• Activity
Search the data for the word "elastic". Reproduce every line where it is found.
═════ Dataset records
First-principles data

## GeSi3C3Sn (space group P3m1)
GFN1-xTB (tight binding) results
DOS within ~0.2 eV of EF: 0.105 states/eV per atom

## ScSb (space group Fm-3m), on the lattice of ScAs
RPBE results
DOS within ~0.2 eV of EF: 0.175 states/eV per atom
average vF: 7.844 10⁵ m/s

## hexagonal CaCu5 (space group P6/mmm, no. 191)
RPBE results
DOS within ~0.2 eV of EF: 0.417 states/eV per atom

## tetragonal CuIn (space group P4/mmm, no. 123), input structure: Cmmm, No. 65
PBEsol results
DOS within ~0.2 eV of EF: 0.363 states/eV per atom
relative total energy (P4/mmm phase taken as zero): -2.22 meV atom⁻¹

## tetragonal Rb2Sn2H5Br (space group P4/mmm, no. 123), 4 GPa
rSCAN results
remark: doubtful
DOS within ~0.2 eV of EF: 0.070 states/eV per atom

## bcc Nb
PBEsol results
DOS within ~0.2 eV of EF: 1.465 states/eV per atom
average vF: 5.782 10⁵ m/s
temperature of fusion (T_fus): 2667 K
experiment: melting point = 2750 K (CRC Handbook value)

## tetragonal Sn2BiNbO6 (space group P4/mmm, no. 123)
MS2 results
DOS within ~0.2 eV of EF: 0.232 states/eV per atom

## NbWTe4 (space group P-6m2), -1% biaxial strain in the (0001) plane
rev-vdW-DF2 results
DOS within ~0.2 eV of EF: 0.635 states/eV per atom
E_strain: 2.453 meV atom⁻¹
mean biaxial stress (tension positive): -1.366 GPa

## Ta3NbC4 (space group Pmmm)
LAK results
remark: doubtful: the k-mesh, or the interpolation on it, may be too coarse
DOS within ~0.2 eV of EF: 0.294 states/eV per atom

## Mn6ZnGeC2 (space group P4/mmm), +1.5% uniaxial strain along [001]
LDA results
DOS within ~0.2 eV of EF: 0.853 states/eV per atom
spin polarisation in the vicinity of the Fermi level: -19.96 %
maximum site-projected spin moment: 1.643 μB
E_strain: 3.205 meV atom⁻¹
uniaxial stress (+ tensile, − compressive): 6.525 GPa

## tetragonal In (space group I4/mmm, no. 139), +3.6% biaxial strain parallel to (001), zero out-of-plane strain
PW91 results
DOS within ~0.2 eV of EF: 0.505 states/eV per atom
average vF: 13.12 10⁵ m/s

## HfNb3Si4 (space group Pm), +1.2% uniaxial strain along [100]
PBE results
DOS within ~0.2 eV of EF: 0.529 states/eV per atom
E_strain: 1.810 meV atom⁻¹
uniaxial stress (+ tensile, − compressive): 3.097 GPa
compound & case & theory & mean hole mass by G0W0 [mₑ] & observed \\
\hline
β-InSe & start: HSE06, carriers: holes & G0W0@HSE06, with spin-orbit coupling where it matters, averaged at 300 K, over all directions & 0.32 & InSe (γ, R3m): hole mass = 0.73 m_e (in the basal plane, photoluminescence) \\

At the HSE06-D3(BJ)//r²SCAN+rVV10 level, the reaction N-H* + Hf(OtBu)4 → N-Hf(OtBu)3* + tBuOH (Hf(OtBu)4 = tetrakis(tert-butoxo)hafnium) at a full inhibitor layer of butanal (bound by butanal → C4H8O*; 0.9 per nm²) on amorphous Si3N4 with 4.3×10¹⁴ cm⁻² NH2 and 4.3×10¹⁴ cm⁻² NH (1.16 nm² cell) (remark: not checked against measurements; its edge-sharing tetrahedra may be unusually reactive; one patch of a glass that a learned potential made; the slab has a lower form) shows a reaction energy before product desorption, relative to the separated reactants of -1.41 eV.
According to one-shot HSE06 on r²SCAN+rVV10 orbitals and geometries, a free-standing (111) slab of polar orthorhombic (Pca21) HfO2 with 4 cation layers (polar axis c, with 4 H2O taken up on each face and 1 × (H⁺ taken off on the positive face and H⁺ added on the negative face) per 45 Å² cell) (remark: not checked against measurements; some molecules are loosely bound and turn easily; sensitive to the arrangement of H) has an ionization energy shift with respect to the bare film (referenced to the bulk band edge, average of both faces) of -1.64 eV.
According to r²SCAN+rVV10, wurtzite Al0.75Sc0.25N:Si with 6.25% cation-site substitution and 2.08% of cation sites vacant for charge compensation ((0001) film at 0% biaxial strain, one quasi-random Al32Sc12Si3N48 cell) (remark: not checked against measurements) has a vL along c at constant D of 9.26 km/s.
According to DFT-HSE06, an N atom (bonded to 4 Ga at 1.94 to 1.96 Å; 6.2 Å into the GaN from the interface at the N face (000-1) of GaN) in a stack of Al2O3 on GaN(0001) (remark: one small model of the interface; the glass has partly ordered) has a ground-state intrinsic atomic orbital charge q_IAO of N of -0.85 e.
Simulation summary

non-crystalline Ta2O5 with 4.7 surface OH groups per square nanometer, inhibitor layer of acetylacetone (enol) (bound by Hacac + OH* → C5H7O2* + H2O), 1.27 nm² surface unit cell, packing density 0.8 molecules/nm² / r²SCAN+rVV10 (remark: one patch of a glass that a learned potential made; the slab has a lower form) / mean oxygen-tantalum bond length to the surface: 2.07 angstrom / mean Bader charge of the largest adsorbed fragment of a molecule: -0.59 e / supercell dipole moment change from the uninhibited surface, positive when the positive end points to the vacuum: 0.30 e Å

1. monoclinic Ti6Zr3CN2 [C2/m, No. 12]: r²SCAN+SOC near-Fermi-level density of states (DOS, window half-width ≈ 0.4 eV) 0.653 states/eV per atom
2. tetragonal Ag4Zr [I4/m, No. 87]: DFT (PBEsol) near-Fermi-level density of states (DOS, window half-width ≈ 0.4 eV) 0.469 states/eV per atom
3. hexagonal ZnTi3N2 [P63/mmc, No. 194]: DFT-LDA near-Fermi-level density of states (DOS, window half-width ≈ 0.4 eV) 0.479 states/eV per atom
4. orthorhombic Zn3Rh6Nb2Hf [Immm, No. 71]: WC near-Fermi-level density of states (DOS, window half-width ≈ 0.4 eV) 0.610 states/eV per atom
5. triclinic SnAu4Pd [P-1, No. 2]: HSEsol near-Fermi-level density of states (DOS, window half-width ≈ 0.4 eV) 0.271 states/eV per atom
6. monoclinic BiSnIn [Cm, No. 8]: DFT (PBEsol) near-Fermi-level density of states (DOS, window half-width ≈ 0.4 eV) 0.535 states/eV per atom
7. trigonal Au4Ge4Bi3Sb [P3m1, No. 156]: DFT (PBEsol) near-Fermi-level density of states (DOS, window half-width ≈ 0.4 eV) 0.457 states/eV per atom, G_H 14.47 GPa, Young's modulus E in the Hill approximation 40.48 GPa, elastic stiffness coefficient c11 82.03 GPa, elastic stiffness coefficient c12 49.07 GPa, elastic stiffness coefficient c13 64.72 GPa
8. tetragonal SnCd2GeAs4 [I-42m, No. 121]: DFT (PBEsol) near-Fermi-level density of states (DOS, window half-width ≈ 0.4 eV) 0.168 states/eV per atom, G_H 23.30 GPa, Young's modulus E in the Hill approximation 61.56 GPa, elastic stiffness coefficient c11 76.20 GPa, elastic stiffness coefficient c12 46.40 GPa, elastic stiffness coefficient c13 47.01 GPa
9. face-centered cubic ruthenium: DFT-LDA near-Fermi-level density of states (DOS, window half-width ≈ 0.4 eV) 1.036 states/eV per atom
10. Ti2WAl [P4/mmm]: DFT (PBEsol) near-Fermi-level density of states (DOS, window half-width ≈ 0.4 eV) 0.661 states/eV per atom
11. TiAg3 [P63/mmc]: r2SCAN meta-GGA near-Fermi-level density of states (DOS, window half-width ≈ 0.4 eV) 0.810 states/eV per atom, spin polarization ratio near the Fermi energy 37.33 %, largest single-site spin moment (m_max) 1.248 μB
12. HfTi5W2Zn4 [I4/mmm]: HSE06 hybrid DFT near-Fermi-level density of states (DOS, window half-width ≈ 0.4 eV) 0.605 states/eV per atom
13. tetragonal Ru2MoSi [P4/mmm, No. 123]: AM05 near-Fermi-level density of states (DOS, window half-width ≈ 0.4 eV) 0.607 states/eV per atom
14. trigonal Ti4S5Te3 [P3m1, No. 156]: MVS near-Fermi-level density of states (DOS, window half-width ≈ 0.4 eV) 0.474 states/eV per atom
15. orthorhombic W4Si3Ge5 [Imm2, No. 44]: DFT (PBEsol) near-Fermi-level density of states (DOS, window half-width ≈ 0.4 eV) 0.217 states/eV per atom, G_H 167.1 GPa, Young's modulus E in the Hill approximation 394.4 GPa, ω_max(Γ) of the simulation cell 363.4 cm^-1, mixing enthalpy with respect to I4/mmm WSi2 and I4/mmm WGe2 22.58 meV per atom, ν_VRH 0.180
16. MgInGa4S8 [F-43m]: PBEsol+D3(BJ) near-Fermi-level density of states (DOS, window half-width ≈ 0.4 eV) 0.185 states/eV per atom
══════════
• Response
7. trigonal Au4Ge4Bi3Sb [P3m1, No. 156]: DFT (PBEsol) near-Fermi-level density of states (DOS, window half-width ≈ 0.4 eV) 0.457 states/eV per atom, G_H 14.47 GPa, Young's modulus E in the Hill approximation 40.48 GPa, elastic stiffness coefficient c11 82.03 GPa, elastic stiffness coefficient c12 49.07 GPa, elastic stiffness coefficient c13 64.72 GPa
8. tetragonal SnCd2GeAs4 [I-42m, No. 121]: DFT (PBEsol) near-Fermi-level density of states (DOS, window half-width ≈ 0.4 eV) 0.168 states/eV per atom, G_H 23.30 GPa, Young's modulus E in the Hill approximation 61.56 GPa, elastic stiffness coefficient c11 76.20 GPa, elastic stiffness coefficient c12 46.40 GPa, elastic stiffness coefficient c13 47.01 GPa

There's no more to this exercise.